EXERCISE BRIEF:
Read the text on sanding and polishing a barrel, then answer these questions.
(a) What covered the chamber end threads?
(b) Which grit was used first on the barrel?
(c) At what speed was the drill run during the polishing with Flitz?

EXTRACT TO READ:
I covered the chamber end threads with tightly wrapped masking tape. I put the barrel in my barrel vise. Then I had 400 grit wet and dry sandpaper, I used a full sheet of paper and folded in thirds along the long dimension. Then I sanded the barrel using a shoe polish rag motion over half the barrel, and this covered roughly half the diameter as the paper gets wrapped very closely around the barrel. I then turned the barrel three times, rotating 1/3 the way and repeated. This went very, very quickly (I was very surprised). Then I removed the barrel from the vise and flipped it around and did the other half. Repeat with 600. Then you could repeat with 1200 or 800 but I did not. The barrel now looked quite beautiful and you could stop here if you wanted.
Next, I used this:
https://www.harborfreight.com/2-inch-x-2-1-2-half-inch-tapered-buff-65001.html

Attached to my drill. It costs about 4 bucks and I figure it might be a use once or twice deal, but I can live with that, I used a small amount of Flitz on the barrel and polished the barrel lengthwise using the polish and the drill in high speed, and did half the length, rotate, polish half the length, rotate, etc etc Flip it around and do the other half, and it was done. Hose it down with penetrating oil and it is pretty much done.

DATA BELOW:
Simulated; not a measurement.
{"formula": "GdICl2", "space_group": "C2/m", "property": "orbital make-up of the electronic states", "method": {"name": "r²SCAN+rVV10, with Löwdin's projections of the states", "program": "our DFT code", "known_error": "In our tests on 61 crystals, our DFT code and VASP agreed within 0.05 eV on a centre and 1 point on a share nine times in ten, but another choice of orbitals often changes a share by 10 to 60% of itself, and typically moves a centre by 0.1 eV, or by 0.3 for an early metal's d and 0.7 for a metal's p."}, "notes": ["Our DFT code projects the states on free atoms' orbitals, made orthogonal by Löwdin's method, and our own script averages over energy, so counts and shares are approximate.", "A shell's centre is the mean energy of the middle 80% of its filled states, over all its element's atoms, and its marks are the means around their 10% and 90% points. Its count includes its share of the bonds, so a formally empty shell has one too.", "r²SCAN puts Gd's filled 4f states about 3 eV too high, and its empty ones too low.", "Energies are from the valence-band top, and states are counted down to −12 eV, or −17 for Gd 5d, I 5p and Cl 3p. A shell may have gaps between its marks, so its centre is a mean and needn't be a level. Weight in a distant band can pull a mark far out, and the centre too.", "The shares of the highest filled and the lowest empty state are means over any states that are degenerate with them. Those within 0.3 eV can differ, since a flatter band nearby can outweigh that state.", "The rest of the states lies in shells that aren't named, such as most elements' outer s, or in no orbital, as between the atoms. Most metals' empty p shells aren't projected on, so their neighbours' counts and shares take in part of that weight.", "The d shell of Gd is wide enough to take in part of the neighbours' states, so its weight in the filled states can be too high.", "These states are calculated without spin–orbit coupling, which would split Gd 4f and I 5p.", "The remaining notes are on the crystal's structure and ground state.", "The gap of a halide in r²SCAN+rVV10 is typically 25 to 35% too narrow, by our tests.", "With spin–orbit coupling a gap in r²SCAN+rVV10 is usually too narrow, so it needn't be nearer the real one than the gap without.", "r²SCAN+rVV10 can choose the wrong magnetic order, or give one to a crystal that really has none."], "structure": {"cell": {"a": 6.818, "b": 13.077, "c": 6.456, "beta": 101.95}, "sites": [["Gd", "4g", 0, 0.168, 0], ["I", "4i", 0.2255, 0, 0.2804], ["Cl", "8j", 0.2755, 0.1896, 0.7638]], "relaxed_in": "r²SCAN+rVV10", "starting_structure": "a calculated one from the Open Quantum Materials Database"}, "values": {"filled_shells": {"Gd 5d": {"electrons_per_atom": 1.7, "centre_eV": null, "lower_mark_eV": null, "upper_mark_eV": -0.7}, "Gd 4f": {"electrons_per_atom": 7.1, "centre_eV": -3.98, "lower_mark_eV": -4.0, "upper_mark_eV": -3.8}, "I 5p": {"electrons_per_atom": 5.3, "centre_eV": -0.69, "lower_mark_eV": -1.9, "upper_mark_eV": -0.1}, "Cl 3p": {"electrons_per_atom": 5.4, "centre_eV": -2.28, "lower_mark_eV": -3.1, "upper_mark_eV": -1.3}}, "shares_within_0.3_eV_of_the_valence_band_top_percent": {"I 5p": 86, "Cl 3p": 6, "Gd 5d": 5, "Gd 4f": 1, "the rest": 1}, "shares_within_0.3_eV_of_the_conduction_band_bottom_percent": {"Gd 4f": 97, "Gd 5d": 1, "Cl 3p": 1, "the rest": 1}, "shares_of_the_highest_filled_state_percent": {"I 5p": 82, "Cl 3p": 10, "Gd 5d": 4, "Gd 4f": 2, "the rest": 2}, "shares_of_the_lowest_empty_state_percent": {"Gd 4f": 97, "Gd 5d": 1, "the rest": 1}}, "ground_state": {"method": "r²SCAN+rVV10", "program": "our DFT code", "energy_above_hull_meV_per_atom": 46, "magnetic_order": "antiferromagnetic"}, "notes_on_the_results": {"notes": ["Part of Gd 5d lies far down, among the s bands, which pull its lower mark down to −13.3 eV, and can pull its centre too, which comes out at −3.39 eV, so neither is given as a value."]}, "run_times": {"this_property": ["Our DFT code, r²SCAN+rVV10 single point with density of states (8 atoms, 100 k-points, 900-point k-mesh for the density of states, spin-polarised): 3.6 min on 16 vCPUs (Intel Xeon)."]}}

TASK RESULT:
(a) Tightly wrapped masking tape.
(b) 400 grit.
(c) High speed.